NVIDIA has demonstrated that large language models can expedite robot training. Robots with four limbs trained using the DrEureka model outperform standard learning systems by 34% in real-world movement speed and 20% in distance covered.
In robot development, they’re typically trained in a virtual environment and then tested in real-world settings. Transferring skills from simulation to reality is one of the most laborious tasks due to unforeseen “perturbations” in the real world that can unpredictably affect robot behavior (e.g., surface tilts relative to the horizon or variations in friction coefficients). Typically, this transfer requires extensive manual tweaking of reward functions and modeling parameters.
The study introduces the DrEureka (Domain Randomization Eureka) technology, which automatically generates reward functions and randomizes virtual environments, introducing random perturbations. DrEureka requires only a high-level task description and transfers learned strategies from the simulated environment to the real world faster and more efficiently than manually developed reward functions.
DrEureka is built on the Eureka technology, introduced in October 2023. Eureka utilizes the description of the robotic task and a language model to create software implementations of a reward function that measures success in performing that task. These reward functions are then run in simulation, and the results are fed back into the language model, which analyzes the outcome and improves the reward function.

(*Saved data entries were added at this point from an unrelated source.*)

Q: What does r2SCAN+SOC give for C-site Sn (site 1 of 6) in trigonal Nb2WSi3C6 (P3m1) (1 in 24)?
A: The density of states within about 0.4 eV of the Fermi level is 0.286 states/eV per atom.

Task: estimate the rev-vdW-DF2 result for Ti3Mo2Si3C8 (P3m1) (remark: doubtful: it includes the strain energy of another functional's geometry).
Answer: formation energy 0.05 eV per atom

Q: What does r²SCAN give for orthorhombic Nb-Ta-Mo-Ti compound Nb6TaMo4Ti (Immm)?
A: The density of states within about 0.4 eV of the Fermi level is 0.977 states/eV per atom and the energy of mixing from Nb6Mo5Ti and Nb6Ta5Ti in the Immm structure is -0.183 meV/atom.

Task: estimate the GGA-PBEsol result for neutral antisite Mg on the Se sublattice (site 2 of 4) in trigonal Mg3Cd3Se4Te2 (P3m1) (48-atom cell) (remark: doubtful).
Answer: net spin moment of the cell 0.222 μB and largest spin moment on one atom 0.017 μB

Task: estimate the PET-OMat-S (machine-learned potential) result for Si-site Au in B20 cobalt monosilicide (P213) (1 in 16).
Answer: substitution energy 2.71 eV

Task: estimate the r²SCAN result for a neutral Sr-site vacancy in cubic Sr-Ca-Ga compound SrCaGa4 (F-43m) (48-atom cell, from the pure elements).
Answer: formation energy 1.60 eV

Task: estimate the PET-OMat-S (machine-learned potential) result for tetragonal Ca-Mg-Pt-Al compound CaMgPt2Al (I-4m2) (remark: without LO-TO splitting).
Answer: highest zone-center phonon frequency 326 cm⁻¹

Task: estimate the r2SCAN+D3(BJ) result for Ti-site Y in triclinic TiGeSe6 (P-1) (1 in 4).
Answer: substitution energy -0.32 eV

Q: What does GGA-PBEsol give for Au4GeO4 (P42/n)?
A: The bulk modulus is 83 GPa.

Q: What does r2SCAN+rVV10 give for a neutral Ni-site vacancy (4-fold site) in monoclinic platinum nickel boride Pt2Ni3B2 (C2/m) (35-atom cell)?
A: The density of states within about 0.4 eV of the Fermi level is 0.546 states/eV per atom.

Q: What does HISS give for rhombohedral Zr3NO(0001) surface (R-3) (5.2 Å film)?
A: The work function is 4.46 eV.

Task: estimate the r²SCAN result for hexagonal hafnium oxide Hf3O (P6322).
Answer: density of states within about 0.2 eV of the Fermi level 0.501 states/eV per atom

Task: estimate the HSEsol+SOC result for orthorhombic Cu-In-Sn compound Cu2InSn (Pmc21).
Answer: volume 17.4 Å³ per atom

Q: What does r²SCAN give for a neutral Nb vacancy (site 1 of 3) in Nb3WV2C6 (Pm) (24-atom cell)?
A: The mean outward shift of the defect site's first shell of neighbours is 0.005 Å and the largest shift of a host atom is 0.126 Å.

Q: What does GGA-PBEsol give for the (10-10) surface of Mg2Pd3Sb (P-3m1) (11.7 Å film)?
A: The density of states within about 0.2 eV of the Fermi level is 0.419 states/eV per atom.

Task: estimate the GGA-PBEsol result for tetragonal Sc-Hf-Co-Zn compound ScHfCoZn(1 1 0) surface (P4mm) (6.7 Å film).
Answer: calculated band gap 0.00 eV

Q: What does GGA-PBEsol give for vanadium-site Zr in cubic rubidium vanadium manganese fluoride Rb2VMnF6 (Fm-3m) (1 in 4) (remark: doubtful: the moment doesn't fit the electron count, so bands are partly filled on this k-mesh)?
A: The net spin moment of the cell is 9.25 μB and the largest spin moment on one atom is 4.345 μB.

Task: estimate the r2SCAN+D3(BJ) result for a neutral Al-on-Zn antisite (site 2 of 4) in Mg3Zn8Al (Cm) (36-atom cell).
Answer: density of states within about 0.4 eV of the Fermi level 0.266 states/eV per atom

Q: What does r²SCAN give for Hf3ZrRu4Co16 (P-43m)?
A: The formation energy is -0.21 eV per atom.

Q: What does HSE give for S-site Br (site 2 of 2) in monoclinic Y4CSeS2 (P2/m) (1 in 8)?
A: The density of states within about 0.4 eV of the Fermi level is 0.244 states/eV per atom.

Task: estimate the HSE result for the (100) surface of ThCr2Si2-type SrCo2Si2 (I4/mmm) (5.8 Å film) (remark: doubtful: it includes the strain energy of another functional's geometry).
Answer: surface energy 1.70 J/m²

Task: estimate the GGA-PBEsol result for La substituting for Ba (16-fold site) in Ba5Al6 (P-6m2) (1 in 15).
Answer: density of states within about 0.4 eV of the Fermi level 0.693 states/eV per atom

Task: estimate the HSE result for the (001) surface of Zr2Ti2N3 (C2/m) (15.3 Å film).
Answer: density of states within about 0.2 eV of the Fermi level 0.353 states/eV per atom

Q: What does r²SCAN give for a (100) film of NbIr2Cu (about 8 Å thick ({110} on the underlying tetragonal axes))?
A: The work function is 4.60 eV.

Q: What does r²SCAN give for a two-dimensional (2D) nanosheet of orthorhombic CrSeI (Pmmn) (1 layer)?
A: The largest spin moment on one atom is 3.152 μB.

Q: What does HSE give for Li-site Na (site 2 of 3) in rhombohedral lithium tantalum oxide Li7TaO6 (R3) (1 in 14)?
A: The lattice constant c is 14.54 Å, the mean distance from the doped site to its 4 nearest neighbours is 2.189 Å and the change in volume per atom is 3.626 %.

Q: What does HSE give for tetragonal Hf-Ir-Co compound Hf2IrCo2(1 0 0) surface (P4/mbm) (9.9 Å film)?
A: The net magnetic moment is 0.47 μB per atom.

Q: What does HSE give for hexagonal lanthanum palladium gallium germanide La3PdGa3Ge2 (P-62m)?
A: The density of states within about 0.4 eV of the Fermi level is 0.349 states/eV per atom, the shear modulus (Hill average) is 36.80 GPa, the Young's modulus (Hill average) is 94.78 GPa, the elastic constant C11 is 98.55 GPa, the elastic constant C12 is 61.53 GPa and the elastic constant C13 is 51.48 GPa.

Task: estimate the r²SCAN result for Si-site Mg in C40 chromium disilicide (1 in 18).
Answer: substitution energy 1.56 eV

Task: estimate the PET-OMAD-S (machine-learned potential) result for tetragonal Mg-Pt compound MgPt8(1 1 0) surface (I4/mmm) (17.6 Å film).
Answer: surface energy 2.01 J/m²

Q: What does PET-OMat-S (machine-learned potential) give for Ca substituting for K in K2AuBr4 (P4/mmm) (1 in 8)?
A: The substitution energy is -1.33 eV.

Task: estimate the HISS result for a sheet of HfNb2Se6 (C2/m) (1 layer).
Answer: calculated band gap 0.00 eV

Simulation summary

At the PBEsol level, AgAlSiO4 (space group I-4) shows a polarization-averaged long-wavelength refractive index of 1.778 and an extraordinary minus ordinary refractive index of -0.037.

According to r²SCAN+D3(BJ), ZnAgPO<sub>4</sub> (space group I-4) (+1.6% (001) biaxial strain) has a static dielectric constant of 6.7.

At the r²SCAN+D3(BJ) level, FrKF2 (space group R-3m) shows a lowest Γ-point phonon frequency excluding acoustic modes (imaginary reported as negative) of 68.83 1/cm, a mean high-frequency relative permittivity of 2.288, a polarization-averaged long-wavelength refractive index of 1.513 and an extraordinary minus ordinary refractive index of -0.033.

At the r²SCAN level, In<sub>4</sub>AgNi (space group P4/mmm) shows a near-Fermi-level density of states (DOS, window half-width ≈ 0.2 eV) of 0.361 states/eV per atom.

At the r²SCAN+D4 level, Sr<sub>3</sub>BaH<sub>4</sub>N<sub>4</sub> (space group Imm2) shows a static dielectric constant of 13.3.

According to PBEsol, BaCaY4O8 (space group F-43m) has a static dielectric constant of 14.6.

According to PBEsol, CsSbS<sub>2</sub> (space group R3m) has a theoretical density of 4.677 g/cm³, an average nearest-neighbor distance ⟨d<sub>NN</sub>⟩ of 2.931 Å, a length of lattice vector a of 4.048 Å, a lattice parameter c of 23.93 Å and a ⟨d⟩ from the Sb site to its 6 NNs of 2.778 Å.

At the HSE06 level, Si<sub>5</sub>C<sub>4</sub>Ge (space group Cm) shows a near-Fermi-level density of states (DOS, window half-width ≈ 0.2 eV) of 0.078 states/eV per atom.

According to HSE06, PdCs<sub>2</sub>H<sub>2</sub> (space group I4/mmm) has a mean atomic volume of 27.8 Å^3/atom.

At the vdW-DF-C09 level, GaRh<sub>2</sub>Mg (space group Fm-3m) shows a near-Fermi-level density of states (DOS, window half-width ≈ 0.2 eV) of 0.297 states/eV per atom and a mean Fermi speed of 7.623 10⁵ m/s.

According to PBEsol, Al<sub>3</sub>BN<sub>2</sub>P<sub>2</sub> (space group P-4m2) (under biaxial strain of +2.4% in the (001) plane, other dimensions fixed) (remark: without LO-TO splitting) has a top zone-centre optical mode of 681 1/cm.

At the HISS level, Hg<sub>4</sub>CdSe<sub>4</sub>Te (space group Cm) shows a theoretical smallest valence-to-conduction band gap at the same k-point of 0.355 eV.

According to r²SCAN, OsAgCsO<sub>4</sub> (space group I-4) (at the lattice parameters of CsNaOsO<sub>4</sub>) has an average nearest-neighbor distance ⟨d<sub>NN</sub>⟩ of 2.056 Å and a ⟨d⟩ from the Ag site to its 4 NNs of 2.320 Å.

According to rVV10, WMoSe3Te (space group P3m1) (remark: without LO-TO splitting) has a top zone-centre optical mode of 307 1/cm.

At the PBEsol level, Cd3ZnSTe3 (space group R3m) (+1.5% biaxial strain in the (11-20) plane) shows an E<sub>strain</sub> of 3.302 meV atom⁻¹ and an average in-plane stress (σ<sub>xx</sub> + σ<sub>yy</sub>)/2 (tensile > 0) of 1.169 GPa.

At the PBEsol level, beta-SbO<sub>2</sub> shows a lowest Γ-point phonon frequency excluding acoustic modes (imaginary reported as negative) of 82.42 1/cm, a κ<sub>l</sub>,avg (300 K) of 8.501 W/(m·K) and an orientation-averaged phonon thermal conductivity at 300 K for isotopically pure material of 8.526 W/(m·K).

At the HSE06 level, tau-AlMn (remark: doubtful) shows a lowest Γ-point phonon frequency excluding acoustic modes (imaginary reported as negative) of 253.8 1/cm.

At the PBEsol level, Zn<sub>3</sub>HgSeTe<sub>2</sub>S (space group Pm) shows a formation energy per atom of -0.44 eV atom⁻¹.

According to TM, PdRbKO<sub>2</sub> (space group C2/m) has a mean atomic volume of 16.9 Å^3/atom.

According to r²SCAN, Hg<sub>6</sub>CdTe<sub>7</sub> (space group R3m) has a formation energy per atom of -0.25 eV atom⁻¹.

At the MACE-MPA-0 (machine-learned potential) level, InBa<sub>5</sub> (space group P4/mmm) (-2.4% (100) biaxial strain) (remark: without LO-TO splitting) shows a top zone-centre optical mode of 87 1/cm.

According to LDA, Rb3P (space group P6/mmm) has a formation energy per atom of -0.16 eV atom⁻¹.

At the HSE06 level, AgYNa<sub>2</sub>I<sub>2</sub>Br<sub>4</sub> (space group P1) (remark: doubtful: the cell and its end members may not have kept one structure) shows an excess enthalpy over a mechanical mixture of R3 Na<sub>2</sub>YAgI<sub>6</sub> and R3 Na<sub>2</sub>YAgBr<sub>6</sub> of -0.631 meV atom⁻¹.

At the SevenNet-0 (machine-learned potential) level, NaCuHgSnSe4 (space group I-4) shows a lowest Γ-point phonon frequency excluding acoustic modes (imaginary reported as negative) of 25.37 1/cm.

PET-MAD-S 1.6+D3(BJ) (machine-learned potential) predicts that half-Heusler NiYSb (ε_biax = -3.6% in the (001) plane, all other strains zero) has an energy relative to the unstrained cell of 45.62 meV/atom and a mean in-plane stress, positive in tension of -10.80 GPa.
DFT (r2SCAN) gives monoclinic AgCuGeS2Te (No. 8) (ε_biax = -1.5% in the (010) plane) an energy relative to the unstrained cell of 3.655 meV/atom and a mean in-plane stress, positive in tension of -1.716 GPa.
DFT-PBEsol gives beta-mercury sulfide (No. 216) (ε_biax = +2% in the (001) plane) an energy relative to the unstrained cell of 2.433 meV/atom and a mean in-plane stress, positive in tension of 0.793 GPa.
DFT (r2SCAN) gives orthorhombic Al4P2AsSb (No. 38) (ε_biax = +1.5% in the (001) plane, all other strains zero) an energy relative to the unstrained cell of 5.414 meV/atom and a mean in-plane stress, positive in tension of 2.432 GPa.
PET-OMat-S (machine-learned potential) predicts that ceria (CeO2) (No. 225) (+4.5% shear deformation between [001] and [110]) has an energy relative to the unstrained cell of 4.253 meV/atom and a shear stress of 2.197 GPa.
DFT (LDA) predicts that In2Al3As2Sb3 (R3m) (-4.5% biaxial strain in the (0001) plane) has an energy relative to the unstrained cell of 47.68 meV/atom and a mean in-plane stress, positive in tension of -6.414 GPa.
DFT-PBEsol gives rhombohedral magnesium cyanamide (No. 166) (+2.25% shear deformation between [11-20] and [1-100]) an energy relative to the unstrained cell of 0.876 meV/atom and a shear stress of 1.149 GPa.
DFT (r2SCAN) gives cassiterite (tin dioxide) (uniaxial ε_[001] = +3.6%, ε⊥ = 0) an energy relative to the unstrained cell of 19.00 meV/atom and a uniaxial stress, positive in tension of 13.92 GPa.
SevenNet-l3i5+D3(BJ) (machine-learned potential) gives rhombohedral Al2ScCNO (No. 166) (+3% uniaxial deformation along [11-20]) an energy relative to the unstrained cell of 8.323 meV/atom and a uniaxial stress, positive in tension of 8.016 GPa.
MACE-MPA-0 (machine-learned potential) gives rhombohedral HgMgLi2F6 (No. 146) (+3% uniaxial deformation along [0001]) an energy relative to the unstrained cell of 1.907 meV/atom and a uniaxial stress, positive in tension of 1.630 GPa.
rev-vdW-DF2 gives rhombohedral TeSeO6 (No. 148) (+1.2% uniaxial deformation along [0001]) an energy relative to the unstrained cell of 0.801 meV/atom and a uniaxial stress, positive in tension of 2.190 GPa.
DFT (LDA) gives 1T-hafnium disulfide (No. 164) (ε_biax = +1.5% in the (0001) plane, all other strains zero) an energy relative to the unstrained cell of 5.311 meV/atom and a mean in-plane stress, positive in tension of 2.659 GPa.
GFN1-xTB (tight binding) gives cubic boron phosphide (-2% uniaxial deformation along [110]) an energy relative to the unstrained cell of 5.095 meV/atom and a uniaxial stress, positive in tension of -6.931 GPa.
rev-vdW-DF2 gives MoTe2 (P-6m2) (+1% biaxial strain in the (0001) plane) an energy relative to the unstrained cell of 2.242 meV/atom and a mean in-plane stress, positive in tension of 1.312 GPa.
PET-OMat-S (machine-learned potential) predicts that hexagonal SnAuLa (No. 186) (ε_biax = +2% in the (0001) plane) has an energy relative to the unstrained cell of 8.663 meV/atom and a mean in-plane stress, positive in tension of 2.609 GPa.
DFT (r2SCAN) gives tetragonal Al2GaInN4 (No. 121) (ε_biax = +1.2% in the (001) plane) an energy relative to the unstrained cell of 2.387 meV/atom and a mean in-plane stress, positive in tension of 2.771 GPa.
SevenNet-l3i5 (machine-learned potential) gives CoBi2O6 (P-31m) (+2.4% uniaxial strain along [0001], other dimensions held) an energy relative to the unstrained cell of 2.229 meV/atom and a uniaxial stress, positive in tension of 2.187 GPa.
DFT (r2SCAN) gives tetragonal CdRb2F2I2 (No. 139) (ε_biax = -1% in the (001) plane) an energy relative to the unstrained cell of 1.221 meV/atom and a mean in-plane stress, positive in tension of -0.691 GPa.
MACE-MPA-0 (machine-learned potential) predicts that La2TiNbGe2 (P-4m2) (+1% biaxial strain in the (001) plane) has an energy relative to the unstrained cell of 1.659 meV/atom and a mean in-plane stress, positive in tension of 1.117 GPa.
PET-OMAD-S (machine-learned potential) gives YVO4 (I41/amd) (+1% uniaxial strain along [001]) an energy relative to the unstrained cell of 1.017 meV/atom and a uniaxial stress, positive in tension of 2.450 GPa.
DFT (r2SCAN) predicts that orthorhombic Pd4Ba4Te3Se (No. 44) (ε_biax = +3% in the (010) plane, all other strains zero) has an energy relative to the unstrained cell of 23.86 meV/atom and a mean in-plane stress, positive in tension of 4.121 GPa.
DFT-PBEsol predicts that orthorhombic AlB4N5 (No. 44) (ε_biax = +1% in the (001) plane) has an energy relative to the unstrained cell of 2.604 meV/atom and a mean in-plane stress, positive in tension of 6.459 GPa.
CHGNet 0.3.0 (machine-learned potential) gives rhombohedral Rh3IrYCa (No. 160) (+1.2% shear deformation between [0001] and [1-100]) an energy relative to the unstrained cell of 0.315 meV/atom and a shear stress of 0.467 GPa.
rigid-ion Morse (force field) predicts that Sr2GeO4 (I4/mmm) (+1.5% biaxial strain in the (001) plane, other dimensions held) has an energy relative to the unstrained cell of 4.972 meV/atom and a mean in-plane stress, positive in tension of 3.847 GPa.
DFT results

[GGA-PBEsol] Si6CGe5 [P3m1], (0001) plane strained biaxially by -1.5% (remark: doubtful): strain energy = 5.642 meV/atom
[rev-vdW-DF2] Ge2SSe, 2D sheet, isotropic in-plane strain of +2%: strain energy = 5.416 meV/atom, mean in-plane 2D stress (positive = tensile) = 1.028 N/m
[MACE-MPA-0 (machine-learned potential)] HfSTe, sheet, +2.4% biaxial strain in its plane: strain energy = 9.081 meV/atom, mean in-plane 2D stress (positive = tensile) = 1.382 N/m
[GGA-PBE] In2GaAlAs4 [Pm], under biaxial strain of +3% in the (100) plane, other dimensions fixed: strain energy = 18.07 meV/atom, mean in-plane stress σ∥ (positive = tensile) = 3.526 GPa
[PET-OMAD-S+D3(BJ) (machine-learned potential)] InGaAs2 [R3m], under biaxial strain of -4.5% in the (0001) plane, other dimensions fixed: strain energy = 51.21 meV/atom, mean in-plane stress σ∥ (positive = tensile) = -8.162 GPa
[PET-OMAD-S+D3(BJ) (machine-learned potential)] chalcopyrite copper gallium diselenide, (001) plane strained biaxially by -1.5%: strain energy = 2.170 meV/atom, mean in-plane stress σ∥ (positive = tensile) = -1.121 GPa
[PET-OMAD-S (machine-learned potential)] PtIr2Al6 [Pmmm], (001) plane strained biaxially by -1%: strain energy = 3.932 meV/atom, mean in-plane stress σ∥ (positive = tensile) = -3.811 GPa
[GGA-PBE] CaRh2O4 [Fd-3m], +1.5% uniaxial strain along [111]: strain energy = 1.352 meV/atom, σ_uniaxial (tensile > 0) = 2.317 GPa
[MACE-MPA-0 (machine-learned potential)] α-tin [Fd-3m], (111) plane strained biaxially by -0.5%: strain energy = 0.286 meV/atom, mean in-plane stress σ∥ (positive = tensile) = -0.259 GPa
[rigid-ion Morse (force field)] MgSiO3 [R3c], +2.4% biaxial strain in the (0001) plane: strain energy = 16.26 meV/atom, mean in-plane stress σ∥ (positive = tensile) = 11.71 GPa
[PET-OMat-S (machine-learned potential)] B2 TiCo [Pm-3m], -0.75% strain applied along the [111] axis: strain energy = 0.427 meV/atom, σ_uniaxial (tensile > 0) = -1.357 GPa
[EAM (force field)] silver (Ag), +3.6% strain applied along the [110] axis: strain energy = 4.815 meV/atom, σ_uniaxial (tensile > 0) = 2.320 GPa
[GGA-PBEsol] Mg5ZnO6 [C2/m], -2.4% biaxial strain in the (001) plane: strain energy = 12.42 meV/atom, mean in-plane stress σ∥ (positive = tensile) = -9.063 GPa
[GGA-PBE] KBa4Sb3O [I4/mcm], (010) plane strained biaxially by -1.5%: strain energy = 2.720 meV/atom, mean in-plane stress σ∥ (positive = tensile) = -0.795 GPa
[SevenNet-l3i5 (machine-learned potential)] ZnGeCSe [I2_12_12_1], (100) plane strained biaxially by +4.5%: strain energy = 22.14 meV/atom, mean in-plane stress σ∥ (positive = tensile) = 4.371 GPa
[PET-OMat-S (machine-learned potential)] Fe2AsCl, 2D sheet, uniaxial Δa/a0 = +0.8%, with a the shortest lattice vector: strain energy = 0.002 meV/atom, uniaxial stress as force per unit width (positive for tension) = 0.001 N/m
[r²SCAN] BST50 (BaSrTi2O6) [Cm], [100]–[010] shear strain: +3%: strain energy = 1.375 meV/atom, shear stress component = 1.455 GPa
[MACE-MPA-0 (machine-learned potential)] tungsten disulfide (WS2), 2D sheet, uniaxial Δa/a0 = +3%, with a the shortest lattice vector: strain energy = 6.831 meV/atom, uniaxial stress as force per unit width (positive for tension) = 2.299 N/m
[GGA-PBE] InGaSe2, 2D sheet, isotropic in-plane strain of +0.75%: strain energy = 0.872 meV/atom, mean in-plane 2D stress (positive = tensile) = 0.533 N/m
[PET-OMat-S (machine-learned potential)] TaNb2C3 [Immm], [010]–[100] shear strain: +3%: strain energy = 4.183 meV/atom, shear stress component = 3.998 GPa
[rev-vdW-DF2] metatelluric acid (H2TeO4) [P2_12_12_1], (001) plane strained biaxially by -1.5%: strain energy = 1.056 meV/atom, mean in-plane stress σ∥ (positive = tensile) = -0.695 GPa
[Stillinger-Weber (force field)] CdZnSSe [P3m1], (0001) plane strained biaxially by -1%: strain energy = 2.005 meV/atom, mean in-plane stress σ∥ (positive = tensile) = -1.362 GPa
[SevenNet-l3i5 (machine-learned potential)] YTaAg2Cu8 [R3m], under biaxial strain of +2% in the (0001) plane, other dimensions fixed: strain energy = 9.948 meV/atom, mean in-plane stress σ∥ (positive = tensile) = 5.287 GPa
[GGA-PBE] Sc2H3P3O9 [P6_3/m], (0001) plane strained biaxially by +0.75%: strain energy = 0.109 meV/atom, mean in-plane stress σ∥ (positive = tensile) = 0.252 GPa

To account for potential environmental perturbations, DrEureka automatically adjusts space randomization parameters. DrEureka employs a multi-stage process, allowing for the simultaneous optimization of reward functions and domain randomization parameters.
Researchers evaluated DrEureka on four-limbed robots, although this approach is generalizable and applicable to various robots and tasks. The results demonstrate that robots trained with DrEureka outperform standard human-developed learning systems by 34% in movement speed and 20% in distance covered in real-world conditions. Scientists also tested DrEureka on the dexterity of robotic arms. Over a certain period, the best-performing robot trained with DrEureka executed 300% more cube rotations than a human-trained robot.